As a match official you must quickly become self-sufficient for your learning. You are responsible for accumulating, absorbing and analysing feedback on an ongoing and long-term basis, but, it is the infrastructure that surrounds you; your refereeing colleagues, the referee society, the Union or a Referee Coach - that has the capacity to support your development.
After each game, it is good practice for you to seek feedback by trying to speak with the coaches, captains and players of both sides and eventually a Referee Coach who may be appointed by your local Union.

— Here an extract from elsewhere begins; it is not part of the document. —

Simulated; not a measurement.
{"formula": "CsLiZnS2", "space_group": "I-4m2", "property": "band gap under pressure", "method": {"name": "r²SCAN, from cells of slightly less and more volume with the shape and atoms relaxed, at 0 K", "program": "dft", "known_error": "In our tests of r²SCAN on nine mostly stiff crystals without moments, the gap's dE/d ln V was on average 1.0 eV from the measured one and its dE/dP 7 meV per GPa, though a soft crystal's error per GPa can be many times that."}, "notes": ["The remaining notes are on the crystal's structure and ground state.", "The gap in r²SCAN is typically 20 to 30% too narrow, by our tests."], "structure": {"cell": {"a": 4.045, "c": 14.157}, "sites": [["Cs", "2a", 0, 0, 0], ["Li", "2c", 0, 0.5, 0.25], ["Zn", "2d", 0, 0.5, 0.75], ["S", "4e", 0, 0, 0.3414]], "relaxed_in": "r²SCAN", "starting_structure": "a calculated one from the Materials Project"}, "values": {"gap_slope_with_pressure_meV_per_GPa": 115, "gap_slope_with_log_volume_eV": -3.79, "least_direct_gap_slope_with_log_volume_eV": -3.79, "hydrostatic_bulk_modulus_GPa": 33.1}, "ground_state": {"method": "r²SCAN", "program": "dft", "energy_above_hull_meV_per_atom": 0, "band_gap_eV": 3.18, "magnetic_order": "none"}, "notes_on_the_results": {"notes": ["With 2% less and more volume (steps of 0.02 in ln V), and the shape and atoms relaxed, the pressure changes by +0.69 and −0.63 GPa, which is a bulk modulus of 33.1 GPa. Each 1% of volume changes a by 0.28% and c by 0.43%.", "The r²SCAN gap changes by +76 meV when squeezed and by −76 meV when stretched, so dE/d ln V is −3.79 eV and dE/dP is 114.6 meV per GPa.", "The gap stays direct, so the least direct gap has nearly the same slope."]}, "run_times": {"this_property": ["r²SCAN relaxation in a fixed cell, 5 runs (5 atoms, 400 k-points): from 7 s (1 step) to 16 s (3 steps) on 4 vCPUs (Intel Xeon), summing to 58 s.", "r²SCAN single point with band energies, 3 runs (5 atoms, 72 k-points, bands at 39 k-points): 5 to 8 s each on 4 vCPUs (Intel Xeon), summing to 21 s.", "Together these used 5.3 vCPU-minutes."]}}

Where coaches or players seek you out for explanations on your decisions, try to keep your responses open and brief. Gaining feedback is important, but the drawback of these informal clubhouse discussions is they are often lacking in structure and context. Even if you disagree with the feedback, thank the person for the feedback and say you will think about it. Notwithstanding this, don’t be afraid of criticism. It is part of the job.
Going home after a match and dwelling on problems you had with your refereeing in a match can often be counterproductive. Instead of being stuck with a problem or negative feelings about your performance, try to answer the following questions to yourself:
- what are some criteria you as a referee want to be observed on?
- how can you best record information?
- how can you best learn from the feedback given and what would you do next?
Many Unions have a number of qualified Coaches of Match Officials (CMO). If available to you, the CMO can play an important role in your development as a match official by:
- identifying skills and knowledge that you can develop
- assisting you with your application of the law and advantage in context
- creating an environment to motivate, encourage continued participation and increase your enjoyment.
When working with a CMO is important to remember that the coach is there to assist you and not do the work for you. The good coach will make you work out your own solutions and not necessarily what you should do. Self-discovery is proven to be a better way to learn for most and commits you to the desired outcome.